The R statistical language approaches such structured categories from a number of perspectives. I have written two posts on archetypal analysis. The first focused on the R package archetypes and demonstrated how to use those functions to model customer heterogeneity by identifying the extremes and representing everyone else as convex combinations of those end points. The second post argued that we tend to think in terms of contrasting ideals (e.g., liberal versus conservative) so that we perceive entities to be more different in juxtaposition than they would appear on their own.

Latent variable mixture models provide another approach to the modeling of unobserved constructs with both type and intensity, at least for those interested in psychometrics in R. The intensity measure for achievement tests is item difficulty, and differential item functioning (DIF) is the term used by psychometricians to describe items with different difficulty parameters in different groups of test takers.
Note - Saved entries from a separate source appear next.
First-principles data

[r2SCAN] anti-ThCr2Si2-type La2BiO2: interband imaginary permittivity ε″ at 0.5 eV = 1.2, interband imaginary permittivity ε″ at 0.75 eV = 0.33, interband imaginary permittivity ε″ at 1 eV = 0.13, interband imaginary permittivity ε″ at 1.25 eV = 0.11, interband imaginary permittivity ε″ at 1.5 eV = 0.14, interband imaginary permittivity ε″ at 2 eV = 0.11
[r2SCAN] La2YAgS5 [No. 36]: Bader partial charge averaged over Ag sites = 0.32 e, Bader partial charge averaged over La sites = 1.93 e, Bader partial charge averaged over Y sites = 2.01 e, Bader partial charge averaged over S sites = -1.24 e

Calculated properties

RbZn4As3 (P4/mmm), neutral As on the Zn site, 32 atoms/cell; r²SCAN; mean outward shift of the defect site's first shell of neighbours: 0.064 Å; largest shift of a host atom: 0.193 Å
(010) ordered In0.25Ga0.25Al0.5P surface (Cm), thickness t = 5.9 Å; HSE06@PBE; electron affinity: 4.76 eV
1T-HfS2 (P-3m1), neutral H at an interstitial site, biaxially strained by +3% in the (0001) plane, cell of 27 atoms; mBJ (remark: doubtful); net spin moment of the cell: 1 μB
CdZnSe2 (R3m), (11-20) surface, 8.3 Å film; r²SCAN; surface energy: 0.34 J/m2
(11-20) BaSrZnAs2 surface (P3m1), thickness t = 4.4 Å; PET-OMat-S (machine-learned potential); surface energy: 0.48 J/m2
Bi3InS3Se3 (Cm); DFT-LDA; calculated widest gap near the Fermi level: 0.330 eV; calculated gap between filled and empty levels: 0.330 eV
Ge4SnSiN8 (R3m); r²SCAN; electron effective mass: 0.25 m_e
cubic diamond (C), (110) slab, 11.4-Å-thick slab passivated with hydrogen; SCC-DFTB+LJ (tight binding); calculated band gap: 7.16 eV [experiment: C (diamond, Fd-3m): band gap = 5.47 eV (undoped)]
SnPt3S2Se6 (P3m1), neutral Se vacancy (site 5 of 6), 36-atom cell; optB88-vdW; density of states within about 0.4 eV of the Fermi level: 0.203 states/eV per atom
(10-11) As3P surface (R-3m), thickness t = 5.4 Å; GGA-PBEsol; ionization potential: 4.04 eV
ordered Bi2S0.5Se0.5Te2 (C2/m), 2D sheet, 1L; PBE+D3(BJ); ionization potential: 5.39 eV
Bi3SbTe6 (Cm), 2D sheet, 1L; HSE; electron affinity: 4.18 eV
CsGaS2-mC16; GGA-PBE; volume: 33.1 Å³/atom [experiment: volume = 30.83 Å³/atom (diffraction)]
(100) Co3Ag surface (I4/mmm), thickness t = 7.4 Å; PW91; magnetic moment: 1.33 μB/atom
wurtzite AlAs (P63mc), (11-20) surface, 4.0 Å film; GGA-PBE (remark: doubtful: it includes the strain energy of another functional's geometry); surface energy: 0.55 J/m2
δ′-Ti2N; DFT-LDA; density of states within about 0.4 eV of the Fermi level: 0.495 states/eV per atom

The same reasoning applies to customers who belong to different segments (types) seeking different features from the same products (preference intensity). These are all mixture models in the sense that we cannot estimate one set of parameters for the entire sample because the data are a mixture of hidden groups with different parameters. R packages with the prefix or suffix “mix” in their title (e.g., mixRasch or flexmix) suggest such a mixture modeling.

R can also capture the underlying organization shaping categories through matrix factorization. This blog is filled with posts demonstrating how the R package NMF (nonnegative matrix factorization) easily decomposes a data matrix into the product of two components: (1) something that looks like factor loadings of the measures in the columns and (2) something similar to a soft or fuzzy clustering of respondents in the rows. Both these components will be block diagonal matrices when we have the type of separation we have been discussing. You can find examples of such matrix decompositions in a listing of previous posts at the end of my discussion of brand and product representation.

Consumer segments are structured by their use of common products and features in order to derive similar benefits. This is not an all-or-none process but a matter of degree specified by depth (e.g., usage frequency) and breadth (e.g., the variety and extent of feature usage). You can select almost any product category, and at one end you will find heavy users doing everything that can possibly be done with the product. As usage decreases, it falls off in clumps with clusters of features no longer wanted or needed. These are the latent features of NMF that simultaneously bind together consumers and the features they use. For product categories such as movies or music, the same process applies but now the columns are films seen or recordings heard. All of this may sound familiar to those of you who have studied recommendation systems or topic modeling, both of which can be run with NMF.